Activity
According to the abstract of the paper on leptophilic Majorana dark matter, what does requiring realistic electroweak symmetry breaking generically force the mediators to do?

Extract
____________
# Hiding Thermal Dark Matter with Leptons

**Authors:** Matthew R. Buckley, David Feld

arXiv: 1705.03913 · 2017-05-12

## TL;DR

This paper investigates leptophilic Majorana dark matter models that attempt to evade current experimental constraints, finding that most are excluded below 100 GeV, but heavier masses remain potentially detectable through indirect detection.

## Contribution

It introduces a class of leptophilic Majorana dark matter models and analyzes their viability considering electroweak symmetry breaking and experimental constraints.

## Key findings

- Models below 100 GeV are excluded by current data.
- Heavier dark matter remains viable and detectable via indirect signals.
- Couplings to quarks are generically induced, constraining these models.

## Abstract

Any form of dark matter which was in thermal equilibrium with the Standard Model in the early Universe must have some annihilation mechanism in order to avoid overclosure. In general, such models are now constrained by the negative experimental results from colliders, direct detection, and indirect detection, all of which are capable of probing interactions at the approximate strength suggested by a thermal cross section. It is timely to consider what scenarios of thermal dark matter which are still viable. In this paper we consider a class of dark matter models which is designed to avoid many of the current constraints: Majorana dark matter coupling to the Standard Model through leptophilic singlet scalars and pseudoscalars. We show that requiring realistic electroweak symmetry breaking generically forces the mediators to couple with quarks, allowing these models to be constrained by the current experimental data. We find that -- barring fine-tuning -- this type of thermal dark matter is excluded by a combination of direct and indirect detection for masses below $\sim 100$ GeV. Heavier dark matter is still viable, but in principle visible via its indirect detection signature.
____________
Source data

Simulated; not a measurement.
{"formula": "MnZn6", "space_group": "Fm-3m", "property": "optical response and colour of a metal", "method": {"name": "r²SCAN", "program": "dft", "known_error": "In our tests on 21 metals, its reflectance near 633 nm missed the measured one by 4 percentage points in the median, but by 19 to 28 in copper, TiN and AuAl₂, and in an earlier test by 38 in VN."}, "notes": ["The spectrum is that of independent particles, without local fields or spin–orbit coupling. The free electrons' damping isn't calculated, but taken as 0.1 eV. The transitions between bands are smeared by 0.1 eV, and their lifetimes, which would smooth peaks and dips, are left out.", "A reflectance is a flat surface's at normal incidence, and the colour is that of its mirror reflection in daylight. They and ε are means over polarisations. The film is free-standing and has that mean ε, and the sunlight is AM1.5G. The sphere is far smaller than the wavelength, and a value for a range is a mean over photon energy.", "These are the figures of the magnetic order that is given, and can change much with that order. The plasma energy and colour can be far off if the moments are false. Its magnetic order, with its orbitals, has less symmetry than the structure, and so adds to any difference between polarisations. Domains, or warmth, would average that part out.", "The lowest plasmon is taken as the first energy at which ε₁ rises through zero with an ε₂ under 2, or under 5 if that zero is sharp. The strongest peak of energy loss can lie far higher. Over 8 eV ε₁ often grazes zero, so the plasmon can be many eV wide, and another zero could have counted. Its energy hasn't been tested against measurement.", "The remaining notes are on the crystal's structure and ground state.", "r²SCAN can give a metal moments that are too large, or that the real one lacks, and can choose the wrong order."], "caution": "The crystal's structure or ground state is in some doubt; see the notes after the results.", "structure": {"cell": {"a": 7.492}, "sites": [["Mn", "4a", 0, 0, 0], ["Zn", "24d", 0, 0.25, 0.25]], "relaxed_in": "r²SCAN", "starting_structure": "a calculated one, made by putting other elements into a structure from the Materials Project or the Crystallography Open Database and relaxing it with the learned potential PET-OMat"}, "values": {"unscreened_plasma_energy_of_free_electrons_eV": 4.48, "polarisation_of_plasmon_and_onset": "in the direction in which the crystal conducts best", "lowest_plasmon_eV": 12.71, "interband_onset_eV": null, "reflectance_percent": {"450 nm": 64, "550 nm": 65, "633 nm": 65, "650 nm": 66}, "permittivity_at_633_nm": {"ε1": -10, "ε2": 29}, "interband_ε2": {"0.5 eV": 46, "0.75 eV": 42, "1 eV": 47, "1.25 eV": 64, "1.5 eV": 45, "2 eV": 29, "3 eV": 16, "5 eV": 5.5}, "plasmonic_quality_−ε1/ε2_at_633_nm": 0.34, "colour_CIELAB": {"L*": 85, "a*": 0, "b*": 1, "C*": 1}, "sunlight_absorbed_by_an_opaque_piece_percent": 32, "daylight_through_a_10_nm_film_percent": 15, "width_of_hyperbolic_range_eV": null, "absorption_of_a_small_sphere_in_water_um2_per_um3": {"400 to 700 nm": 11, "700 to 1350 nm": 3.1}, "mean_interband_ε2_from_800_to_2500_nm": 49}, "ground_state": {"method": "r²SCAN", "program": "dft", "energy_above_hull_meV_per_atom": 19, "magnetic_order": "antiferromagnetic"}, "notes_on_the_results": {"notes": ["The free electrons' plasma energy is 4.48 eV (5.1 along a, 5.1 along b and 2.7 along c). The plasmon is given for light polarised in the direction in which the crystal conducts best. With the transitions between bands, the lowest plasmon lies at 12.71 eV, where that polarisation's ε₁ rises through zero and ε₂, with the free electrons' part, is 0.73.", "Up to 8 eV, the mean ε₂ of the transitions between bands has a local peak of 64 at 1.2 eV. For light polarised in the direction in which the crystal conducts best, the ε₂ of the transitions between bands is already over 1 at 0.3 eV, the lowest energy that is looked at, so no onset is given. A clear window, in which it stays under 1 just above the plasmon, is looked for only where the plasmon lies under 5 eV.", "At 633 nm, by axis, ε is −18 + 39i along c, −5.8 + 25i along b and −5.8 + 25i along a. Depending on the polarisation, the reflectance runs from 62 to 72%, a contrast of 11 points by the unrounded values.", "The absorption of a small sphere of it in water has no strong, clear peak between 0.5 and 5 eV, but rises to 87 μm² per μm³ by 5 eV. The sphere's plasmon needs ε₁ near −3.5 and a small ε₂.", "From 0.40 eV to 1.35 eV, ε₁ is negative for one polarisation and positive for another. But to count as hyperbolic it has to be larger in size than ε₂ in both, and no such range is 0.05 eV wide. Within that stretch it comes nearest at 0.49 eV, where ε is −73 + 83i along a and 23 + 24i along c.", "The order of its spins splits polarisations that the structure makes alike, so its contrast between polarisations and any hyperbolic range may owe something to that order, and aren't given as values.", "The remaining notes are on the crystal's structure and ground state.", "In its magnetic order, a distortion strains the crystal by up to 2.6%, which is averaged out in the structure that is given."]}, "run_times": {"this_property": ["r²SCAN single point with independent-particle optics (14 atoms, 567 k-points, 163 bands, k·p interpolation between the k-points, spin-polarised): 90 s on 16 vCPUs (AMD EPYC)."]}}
____________
Written answer
Couple with quarks.